Runs Qwen models locally with Metal on Apple platforms and CPU inference on Android, Linux, and Windows. No cloud hop and no user data leaving the device. Powered by the Onde Rust engine and mistral.rs.

Quick start

import 'package:flutter/widgets.dart';
import 'package:onde_inference/onde_inference.dart';

Future<void> main() async {
  WidgetsFlutterBinding.ensureInitialized();
  await OndeInference.init();

  final engine = OndeChatEngine();
  await engine.loadDefaultModel(
    systemPrompt: 'You are a helpful assistant.',
  );

  final result = await engine.sendMessage(message: 'Hello!');
  print(result.text);

  final buffer = StringBuffer();
  await for (final chunk in engine.streamMessage(message: 'Tell me a short story.')) {
    buffer.write(chunk.delta);
    if (chunk.done) break;
  }
  print(buffer.toString());

  await engine.unloadModel();
}

Selecting a model

final config = OndeInference.defaultModelConfig();
final coderConfig = OndeInference.qwen25Coder3bConfig();

await engine.loadGgufModel(config: coderConfig);

Customising sampling

await engine.setSampling(
  sampling: OndeInference.deterministicSamplingConfig(),
);

await engine.loadDefaultModel(
  sampling: SamplingConfig(
    temperature: 0.5,
    maxTokens: BigInt.from(256),
  ),
);

Error handling

The generated bridge throws OndeError values directly:

try {
  await engine.sendMessage(message: '...');
} on OndeError catch (e) {
  debugPrint('Inference error: $e');
}

See the package README and the example app for platform-specific setup, cache configuration, and end-to-end Flutter integration.

Classes

ChatMessage
A single message in a conversation.
EngineInfo
A point-in-time snapshot of the engine's state.
GgufModelConfig
Configuration for loading a pre-quantised GGUF model.
InferenceResult
The result of a completed inference request.
OndeChatEngine
OndeInference
Static helper namespace for Onde SDK initialisation and configuration.
RustLib
Main entrypoint of the Rust API
SamplingConfig
Sampling parameters for text generation.
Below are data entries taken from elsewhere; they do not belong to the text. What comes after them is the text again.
are given where a level lies within 0.1 eV, and a neutral defect's spread carrier counts as given up. The screening length is 2π times the in-plane polarisability. One-electron levels are Kohn–Sham eigenvalues above that method's valence band, aligned by the far atoms with no charge correction. They're among the ten bands on either side of the last filled one, less those that spread over the cell. Without spin or spin–orbit coupling each holds two electrons. HSE06's solid reservoirs have r²SCAN+rVV10's cells, which are scaled to its own minimum unless they hold layers, chains or molecules. In a limit that is rich in one of the host's elements, the monolayer sets the other's, and no further compound is considered. A method in which the monolayer is unstable against its elements has no such limits. Heights count from the bent sheet, and nearest atoms are in Å from the defect's middle, with z along the normal. Moments are Hirshfeld's. A small v is a vacancy.", "notes": ["In HSE06 and r²SCAN+rVV10 the perfect square sheet distorts by itself, with moves of about 0.15 Å, though the whole main cell gains under 0.03 eV. The defects' structures include that distortion.", "Zn_Sn(+2) bends or strains the whole cell, so its energy depends on the cell's size.", "At the charge -2 the atoms ended in HSE06 as another defect than when neutral, or didn't settle, so the levels and the stable charges leave it out.", "In the screened hybrid the charge +2 isn't listed as stable, since it's the lowest only at Fermi levels where the perfect sheet itself traps carriers, or within 0.05 eV of those.", "In HSE06 and the screened hybrid the charge +1 isn't listed as stable, since it's the lowest only at Fermi levels where the perfect sheet itself traps carriers, or within 0.05 eV of those.", "One of the host's atoms has moved far along the normal, and counts in the sheet's bend, which shifts the heights in these descriptions by up to about 0.15 Å. The nearest atoms' coordinates aren't shifted."], "host_values": {"lattice_constants_Å": {"HSE06": [3.778], "r²SCAN+rVV10": [3.755], "rev-vdW-DF2": [3.815]}, "bonds_in_HSE06_Å": {"Sn–O": [2.22]}, "band_gap_eV": {"HSE06": 3.99, "screened hybrid": 5.62, "r²SCAN+rVV10": 3.42, "rev-vdW-DF2": 3.05, "r²SCAN+rVV10 with spin–orbit coupling": 3.41, "G₀W₀ from r²SCAN, on HSE06's structure": 5.5}, "valence_band_from_the_vacuum_eV": {"HSE06": -6.1, "screened hybrid": -7.05, "r²SCAN+rVV10": -5.85, "rev-vdW-DF2": -5.58, "r²SCAN+rVV10 with spin–orbit coupling": -5.86}, "static_screening_length_in_r²SCAN+rVV10_Å": 35.6, "carriers_trapped_by_the_perfect_sheet": {"about": "In the same cells and methods, the sheet with no defect was searched for a pair of holes or of electrons that traps itself, from joined atoms and broken bonds, and in HSE06 for a single carrier, from a few distortions. A positive depth means that they are lower trapped than in the band, and a negative one that the state is metastable. No barrier to trapping was calculated, and none of this was checked against a measurement.", "states": [{"carriers": "an electron", "structure_in_HSE06": "Of the host's atoms, these have drawn apart: O–Sn from 2.22 to 3.40 Å (×2). The sheet bends by 0.2 Å across the cell. The largest moment is 0.62 μB, on Sn.", "transition": "(0/-1)", "below_the_conduction_band_eV": {"HSE06": 0.28, "screened hybrid": 0.99}}, {"carriers": "two electrons", "structure_in_HSE06": "Of the host's atoms, these have drawn together: Sn–Sn from 3.78 to 2.96 Å. Of the host's atoms, these have drawn apart: O–Sn from 2.22 to 3.37 Å (×2) and O–Sn from 2.22 to 3.41 Å (×2). The sheet bends by 0.2 Å across the cell.", "transition": "(0/-2)", "below_the_conduction_band_eV": {"HSE06": 0.14, "screened hybrid": 0.84, "r²SCAN+rVV10": -0.21}}, {"carriers": "a hole", "structure_in_HSE06": "No bond is made or broken. The largest moment is 0.52 μB, on Sn.", "transition": "(+1/0)", "above_the_valence_band_eV": {"HSE06": 0.01, "screened hybrid": 0.78}}, {"carriers": "two holes", "structure_in_HSE06": "One O lies 0.25 Å from the sheet's middle plane, with 1 O at 1.45 Å and 2 Sn at 2.18 and 2.20 Å. A site of O is empty, and around it Sn–Sn is 3.74, 3.85, 3.89, 4.02, 4.16 and 4.33 Å, against 3.54 and 3.78 Å in the perfect sheet. Of the host's atoms, these have drawn apart: O–Sn from 2.22 to 2.68 Å and O–Sn from 2.22 to 2.90 Å. The sheet bends by 0.3 Å across the cell.", "transition": "(+2/0)", "above_the_valence_band_eV": {"HSE06": -1.02, "screened hybrid": -0.39, "r²SCAN+rVV10": -1.55}}]}, "formation_energy_eV_per_formula_unit": {"HSE06": -2.35, "r²SCAN+rVV10": -2.63, "rev-vdW-DF2": -2.62}}, "formation_energy_when_neutral_eV": {"from hcp Zn and α-Sn": {"HSE06": 0.05, "r²SCAN+rVV10": 0.33, "rev-vdW-DF2": 0.42}, "on the two limits": "They are lower bounds, since a guest's own compounds with the host's elements may form first, which can raise them by several eV.", "Sn-rich, with Zn from hcp Zn": {"HSE06": 0.05, "r²SCAN+rVV10": 0.33, "rev-vdW-DF2": 0.42}, "O-rich, with Zn from hcp Zn": {"HSE06": -2.3, "r²SCAN+rVV10": -2.3, "rev-vdW-DF2": -2.2}}, "charge_with_the_Fermi_level_at_mid_gap": {"HSE06": "0", "screened hybrid": "0", "r²SCAN+rVV10": "0", "rev-vdW-DF2": "0"}, "charges_stable_within_the_gap": {"HSE06": [0, -1], "screened hybrid": [0, -1]}, "charge_transition_levels": [{"transition": "(+2/+1)", "caution": "Some of these results are doubtful; see the notes after them.", "from_the_vacuum_eV": {"HSE06": -6.45, "screened hybrid": -6.88, "r²SCAN+rVV10": -6.99, "r²SCAN+rVV10 with spin–orbit coupling": -6.99}, "above_the_valence_band_eV": {"HSE06": -0.35, "screened hybrid": 0.17, "r²SCAN+rVV10": -1.13, "r²SCAN+rVV10 with spin–orbit coupling": -1.13}, "below_the_conduction_band_eV": {"HSE06": 4.34, "screened hybrid": 5.45, "r²SCAN+rVV10": 4.55, "r²SCAN+rVV10 with spin–orbit coupling": 4.53}, "notes_on_the_results": {"caution": ["In HSE06 and the screened hybrid the perfect sheet's own level for trapped holes is deeper than this one or within 0.2 eV of it, so in this step the defect holds them little better, if at all. At the charge +2 the carrier is lower when spread over the cell in r²SCAN+rVV10, where a higher state that holds it is counted."]}}, {"transition": "(+1/0)", "from_the_vacuum_eV": {"HSE06": -6.09, "screened hybrid": -6.24, "r²SCAN+rVV10": -6.17, "r²SCAN+rVV10 with spin–orbit coupling": -6.18}, "above_the_valence_band_eV": {"HSE06": 0.01, "screened hybrid": 0.82, "r²SCAN+rVV10": -0.32, "r²SCAN+rVV10 with spin–orbit coupling": -0.32}, "below_the_conduction_band_eV": {"HSE06": 3.98, "screened hybrid": 4.8, "r²SCAN+rVV10": 3.73, "r²SCAN+rVV10 with spin–orbit coupling": 3.73}, "notes_on_the_results": {"caution": ["In HSE06 and the screened hybrid the perfect sheet's own level for trapped holes is deeper than this one or within 0.2 eV of it, so in this step the defect holds them little better, if at all."]}}, {"transition": "(0/-1)", "from_the_vacuum_eV": {"HSE06": -2.76, "screened hybrid": -2.91, "r²SCAN+rVV10": -2.97, "rev-vdW-DF2": -2.83, "r²SCAN+rVV10 with spin–orbit coupling": -2.98}, "above_the_valence_band_eV": {"HSE06": 3.34, "screened hybrid": 4.14, "r²SCAN+rVV10": 2.88, "rev-vdW-DF2": 2.75, "r²SCAN+rVV10 with spin–orbit coupling": 2.88}, "below_the_conduction_band_eV": {"HSE06": 0.66, "screened hybrid": 1.48, "r²SCAN+rVV10": 0.53, "rev-vdW-DF2": 0.3, "r²SCAN+rVV10 with spin–orbit coupling": 0.53}}], "agreement_of_the_methods": "HSE06, r²SCAN+rVV10 and rev-vdW-DF2 agree on the sign of the formation energy from the elements, and span 0.37 eV, or 88% of the largest. HSE06, screened hybrid, r²SCAN+rVV10 and rev-vdW-DF2 agree on its charge at mid-gap. From the vacuum, the 3 functionals' (+2/+1) levels span 0.54 eV, or 14% of HSE06's gap. From the vacuum, the 3 functionals' (+1/0) levels span 0.15 eV, or 4% of HSE06's gap. From the vacuum, the 4 functionals' (0/-1) levels span 0.21 eV, or 5% of HSE06's gap.", "states": [{"charge": 2, "method": "HSE06", "net_spin_μB": 0, "structure": "One O lies 0.54 Å along the normal and 0.87 Å sideways from a site of O, with 3 Sn at 1.94, 2.17 and 2.37 Å. One O lies 1.21 Å along the normal and 0.67 Å sideways from a site of O, with 1 Zn at 1.86 Å and 1 Sn at 1.95 Å. From it, that site's other neighbours are 2 Sn at 2.50 and 3.83 Å. One Sn lies 1.07 Å inwards and 0.24 Å sideways from a site of Sn, with 4 O at 1.94 (×3) and 1.96 Å, 1 Zn at 3.09 Å and 2 Sn at 3.20 and 3.22 Å. One Zn lies 0.38 Å inwards and 0.20 Å sideways from a site of Sn, with 3 O at 1.86, 1.88 and 1.94 Å and 1 Sn at 3.09 Å. Of the host's atoms, these have drawn apart: O–Sn from 2.22 to 2.71 Å, O–Sn from 2.22 to 2.75 Å, O–Sn from 2.22 to 2.77 Å, O–Sn from 2.22 to 2.93 Å and O–Sn from 2.22 to 2.94 Å, among others. The sheet bends by 0.8 Å across the cell.", "Bader_charges_e": ["O -1.30", "O -1.27", "Sn +2.38", "Zn +1.29"], "one_electron_levels_in_the_gap_eV": {"HSE06": ["2.84: empty, 51% on Sn, 46% on O", "3.54: empty, 68% on Sn, 31% on O", "3.67: empty, 66% on Sn, 31% on O", "3.71: empty, 66% on Sn, 31% on O", "3.86: empty, 67% on Sn, 30% on O"], "r²SCAN+rVV10 with spin–orbit coupling": ["1.97 (×2): empty", "2.85 (×2): empty", "3.02 (×4): empty", "3.29 (×2): empty"]}, "charge_correction_eV": 2.97, "nearest_atoms": ["O 0.86 -1.45 -0.06", "O -0.46 0.77 1.53", "Sn -0.89 -0.83 0.49", "Zn 1.18 1.42 0.93", "O 2.83 0.75 0.33", "O -2.50 0.02 -0.16", "O 1.06 3.08 -0.07", "O -1.45 -2.57 1.20", "Sn 1.46 -2.75 1.57", "Sn 2.96 -0.87 -0.99", "O -2.21 3.08 0.06", "Sn -2.82 1.57 1.35", "Sn -0.69 3.28 -1.35", "O 3.13 -2.74 0.28", "O 0.79 -4.39 0.46", "Sn 2.90 3.21 -1.26"], "next_states_found": [{"higher_by_eV": {"HSE06": 0.26}, "net_spin_μB": 0, "structure": "One Zn lies 0.93 Å inwards and 0.32 Å sideways from a site of Sn, with 4 O at 1.95, 1.97, 2.01 and 2.03 Å. Of the host's atoms, these have drawn together: Sn–Sn from 3.78 to 2.81 Å. Of the host's atoms, these have drawn apart: O–Sn from 2.22 to 2.84 Å. The sheet bends by 0.8 Å across the cell."}, {"higher_by_eV": {"HSE06": 0.29}, "net_spin_μB": 0, "structure": "One O lies 0.77 Å along the normal and 0.79 Å sideways from a site of O, with 3 Sn at 1.92, 2.23 and 2.25 Å. From it, that site's other neighbours are 1 Sn at 3.48 Å. One O lies 0.76 Å along the normal and 0.74 Å sideways from a site of O, with 3 Sn at 1.92 and 2.25 (×2) Å. From it, that site's other neighbours are 1 Sn at 3.44 Å. One Zn lies 1.07 Å inwards and 0.05 Å sideways from a site of Sn, with 4 O at 1.94, 1.99 and 2.04 (×2) Å and 2 Sn at 3.12 Å. Of the host's atoms, these have drawn apart: O–Sn from 2.22 to 2.97 Å. The sheet bends by 0.6 Å across the cell."}]}, {"charge": 1, "method": "HSE06", "net_spin_μB": 1, "structure": "One Zn lies 0.88 Å inwards and 0.08 Å sideways from a site of Sn, with 4 O at 1.97 and 1.99 (×3) Å. The sheet bends by 0.3 Å across the cell.", "largest_moments_μB": ["Sn 0.52", "O 0.10", "O 0.10", "O 0.09", "O 0.08"], "Bader_charges_e": ["Zn +1.32"], "one_electron_levels_in_the_gap_eV": {"HSE06": ["3.61: up, empty, 47% on Sn, 32% on O, 21% on Zn", "1.08: down, empty, 63% on Sn, 36% on O", "3.66: down, empty, 47% on Sn, 32% on O, 20% on Zn"], "r²SCAN+rVV10 with spin–orbit coupling": ["0.32: empty", "3.00: empty", "3.04: empty"]}, "charge_correction_eV": 0.78, "nearest_atoms": ["Zn 0.00 0.00 0.04", "O 1.88 -0.02 -0.55", "O -0.02 1.98 -0.18", "O -0.06 -1.98 -0.20", "O -1.90 0.02 -0.60", "Sn 1.86 2.10 -1.39", "Sn 1.86 -2.10 -1.39", "Sn -1.88 -2.12 -1.42", "Sn -1.82 2.18 -1.42"], "next_states_found": [{"higher_by_eV": {"HSE06": 0.05}, "net_spin_μB": 1, "structure": "One Zn lies 0.85 Å inwards and 0.15 Å sideways from a site of Sn, with 4 O at 1.96 (×2), 2.01 and 2.03 Å and 1 Sn at 3.06 Å. The sheet bends by 0.2 Å across the cell."}]}, {"charge": 0, "method": "HSE06", "net_spin_μB": 0, "structure": "One Zn lies 0.84 Å inwards and 0.22 Å sideways from a site of Sn, with 4 O at 1.98 (×3) and 2.00 Å. The sheet bends by 0.2 Å across the cell.", "Bader_charges_e": ["Zn +1.32"], "one_electron_levels_in_the_gap_eV": {"HSE06": ["3.69: empty, 49% on Sn, 31% on O, 20% on Zn"], "r²SCAN+rVV10 with spin–orbit coupling": ["3.09 (×2): empty"]}, "nearest_atoms": ["Zn 0.00 0.00 0.18", "O 1.95 -0.01 -0.19", "O 0.01 1.95 -0.16", "O -1.93 0.01 -0.33", "O 0.00 -1.94 -0.30", "Sn 1.96 1.97 -1.30", "Sn -1.97 -1.97 -1.31", "Sn 2.07 -1.87 -1.31", "Sn -1.84 2.09 -1.31"]}, {"charge": -1, "method": "HSE06", 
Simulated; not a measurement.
{"formula": "Ba2Al3Si2", "space_group": "C2/m", "property": "orbital make-up of the electronic states", "method": {"name": "r²SCAN, with Löwdin's projections of the states", "program": "our DFT code", "known_error": "In our tests on 61 crystals, our DFT code and VASP agreed within 0.05 eV on a centre and 1 point on a share nine times in ten, but another choice of orbitals often changes a share by 10 to 60% of itself, and typically moves a centre by 0.1 eV, or by 0.3 for an early metal's d and 0.7 for a metal's p."}, "notes": ["Our DFT code projects the states on free atoms' orbitals, made orthogonal by Löwdin's method, and our own script averages over energy, so counts and shares are approximate.", "A shell's centre is the mean energy of the middle 80% of its filled states, over all its element's atoms, and its marks are the means around their 10% and 90% points. Its count includes its share of the bonds, so a formally empty shell has one too.", "Energies are from the Fermi level, and states are counted down to −17 eV. A shell may have gaps between its marks, so its centre is a mean and needn't be a level. Weight in a distant band can pull a mark far out, and the centre too.", "Densities of states are of both spins, and are converged to about 5%, except beside narrow peaks and in dips. Those at the Fermi level are averaged over about 0.1 eV, so beside a steep edge they take in its tail.", "The rest of the states lies in shells that aren't named, such as most elements' outer s, or in no orbital, as between the atoms. Most metals' empty p shells aren't projected on, so their neighbours' counts and shares take in part of that weight.", "The empty d shell of Ba is projected on for the shares, and not for the counts.", "The d shell of Ba is wide enough to take in part of the neighbours' states, so its weight at the Fermi level can be too high.", "These states are calculated without spin–orbit coupling, which would split Ba 5p."], "values": {"filled_shells": {"Ba 5p": {"electrons_per_atom": 6.0, "centre_eV": -13.63, "lower_mark_eV": -13.9, "upper_mark_eV": -13.0}, "Al 3p": {"electrons_per_atom": 2.4, "centre_eV": -3.16, "lower_mark_eV": -8.7, "upper_mark_eV": -0.6}, "Si 3p": {"electrons_per_atom": 3.3, "centre_eV": -2.3, "lower_mark_eV": -5.8, "upper_mark_eV": -0.6}}, "states_at_the_fermi_level_per_eV_per_atom": 0.35, "mean_states_per_eV_per_atom_in_ranges_from_the_fermi_level": {"−1.5 to 0 eV": 0.49, "−0.3 to 0 eV": 0.39, "0 to 0.3 eV": 0.33, "0 to 1.5 eV": 0.37}, "shares_at_the_fermi_level_percent": {"Ba 5d": 32, "Si 3p": 32, "Al 3p": 25, "the rest": 10}, "states_at_the_fermi_level_per_eV_per_atom_of_its_element": {"Ba 5d": 0.39, "Al 3p": 0.2, "Si 3p": 0.39}}, "structure": {"cell": {"a": 13.026, "b": 4.075, "c": 7.119, "beta": 98.63}, "sites": [["Ba", "4i", 0.3278, 0, 0.2619], ["Al", "2a", 0, 0, 0], ["Al", "4i", 0.055, 0, 0.3626], ["Si", "4i", 0.3835, 0, 0.7948]], "relaxed_in": "r²SCAN", "starting_structure": "a calculated one from the Alexandria database"}, "ground_state": {"method": "r²SCAN", "program": "our DFT code", "energy_above_hull_meV_per_atom": 107, "magnetic_order": "none"}, "notes_on_the_results": {"notes": ["Within 1.5 eV of the Fermi level the density of states, per eV and atom and averaged over about 0.1 eV, is highest (0.69) at −1.20 eV. It stays above half of that from −2.78 to +0.08 eV, which reaches beyond those 1.5 eV. Within 1.5 eV of the Fermi level it is lowest (0.25) at +0.85 eV."]}, "run_times": {"this_property": ["Our DFT code, r²SCAN single point with density of states, 2 runs (7 atoms, 405 k-points, 2,890-point k-mesh for the density of states): 28 to 34 s each on 16 vCPUs (AMD EPYC).", "Of these, the runs added for the analysis of the shells (methods run: r²SCAN) used 7.5 vCPU-minutes.", "Of these, the runs added for the analysis of the Fermi level (methods run: r²SCAN) used 9.1 vCPU-minutes.", "A calculation may also rest on runs that weren't added for it."]}}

[7.505621, 0.020256, 14.582032], [8.76297, 3.669588, 16.24257], [3.779618, 3.639251, 16.257266], [6.243124, 1.198175, 16.246236], [1.264527, 1.164515, 16.261672], [1.291675, 3.665557, 16.362095], [2.486668, 7.468225, 0.008744], [7.43214, 0.007843, 0.0074], [7.448973, 2.524944, 0.00756], [2.499287, 2.473197, 0.008273], [2.515005, 4.996569, 0.008687], [1.222191, 1.24752, 1.772925], [1.247265, 3.741122, 1.665619], [8.724161, 3.749178, 1.776177], [3.740177, 3.717482, 1.773581], [6.207752, 1.280693, 1.775531], [2.399817, 2.496153, 3.455463], [2.49032, 4.892959, 3.456081], [2.488302, 7.46806, 3.62866], [7.457635, 0.101437, 3.455323], [7.547414, 2.498025, 3.455976], [2.787307, 5.785666, 12.499469], [7.147275, -0.804564, 12.50252], [6.65296, 2.809519, 12.516778], [8.710314, 1.228092, 12.670093], [3.306427, 2.199108, 12.488515], [6.984843, 1.017236, 10.827434], [1.483083, 2.018432, 10.813481], [8.464602, 2.96673, 10.823807], [2.963284, 3.973507, 10.809227], [7.466147, -2.473101, 10.711562], [8.699761, 1.254201, 9.034529], [3.208029, 2.23377, 9.042223], [2.752201, 5.699351, 9.04256], [7.196156, -0.702808, 9.041693], [6.744728, 2.758488, 9.041707], [2.963272, 3.948872, 7.248696], [4.974944, 2.49861, 7.356611], [6.98563, 1.04854, 7.246574], [1.455315, 2.026121, 7.248732], [8.494169, 2.971229, 7.246739], [7.155318, -0.781573, 5.52933], [6.662364, 2.803475, 5.527774], [8.701029, 1.256591, 5.37387], [3.286058, 2.196047, 5.528875], [2.794726, 5.780335, 5.527772], [2.610695, -0.064309, 14.56572], [7.402089, 4.893098, 14.563476], [5.030109, -0.158568, 14.54895], [2.515272, 7.409971, 14.401111], [5.020303, 4.990275, 14.577286], [3.793924, 1.182499, 16.242641], [6.261715, -1.330785, 16.257135], [3.761283, 6.168149, 16.245395], [6.233044, 3.651804, 16.261609], [6.261, 6.150209, 16.357759], [4.971251, 2.499046, 0.008746], [4.952099, 4.979476, 0.01059], [2.481999, 0.035726, 0.010679], [7.466064, 4.962348, 0.011653], [4.995009, 0.024551, 0.011873], [6.192879, 3.733519, 1.779372], [6.21645, 6.225885, 1.686572], [3.753467, 1.263497, 1.782264], [6.223421, -1.250541, 1.77997], [3.724213, 6.248554, 1.782115], [7.376984, 4.969444, 3.467516], [4.986052, -0.068377, 3.468107], [4.972631, 2.498844, 3.628319], [4.961584, 5.063789, 3.46779], [2.570767, 0.025264, 3.468265], [5.268626, 0.815299, 12.494912], [4.665393, 4.165389, 12.497754], [1.684501, 0.320552, 12.511801], [3.741593, -1.256256, 12.656247], [8.274957, 4.687041, 12.483595], [4.495066, 5.984534, 10.815396], [6.454134, 4.497989, 10.801017], [3.493468, 0.487221, 10.812003], [5.453052, -0.993953, 10.797094], [4.981459, 2.495851, 10.711829], [3.729463, -1.230992, 9.081407], [8.217342, 4.70101, 9.053115], [5.253304, 0.769468, 9.052413], [4.69465, 4.226256, 9.052713], [1.735647, 0.291493, 9.05149], [5.555948, -0.961729, 7.249662], [7.459895, -2.470723, 7.356163], [4.392732, 5.957474, 7.248799], [6.4854, 4.400517, 7.250948], [3.464246, 0.594809, 7.248108], [4.650551, 4.124479, 5.52551], [1.630812, 0.340045, 5.524229], [3.731829, -1.230699, 5.290134], [8.318065, 4.65841, 5.525099], [5.298742, 0.872647, 5.524562], [3.731437, -1.228091, 7.173578]]}, "relaxed_by_dft_angstrom": {"symbols": ["Co", "Co", "Co",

All fields are optional — None means "use the engine default".
StreamChunk
A single streaming token chunk emitted during inference.
ToolCallInfo
Structured tool-call request emitted by the model.

Enums

ChatRole
Role of a participant in a chat conversation.
EngineStatus
Lifecycle status of the inference engine.

Extensions

ChatMessageX on ChatMessage
Convenience factory constructors for ChatMessage.
EngineInfoX on EngineInfo
Convenience helpers on EngineInfo.
EngineStatusX on EngineStatus
Convenience helpers on EngineStatus.
InferenceResultToolsX on InferenceResult
Convenience helpers on InferenceResult for tool calling.
InferenceResultX on InferenceResult
Convenience helpers on InferenceResult.
OndeChatEngineX on OndeChatEngine
High-level wrapper around the FRB-generated api.OndeChatEngine opaque type.
SamplingConfigX on SamplingConfig
Sampling configuration presets for common use-cases.

Functions

configureCacheDir({required String appDataDir}) → void
Seed the HuggingFace cache environment for sandboxed platforms.

Exceptions / Errors

OndeError
OndeException
Optional Dart Exception wrapper around an OndeError.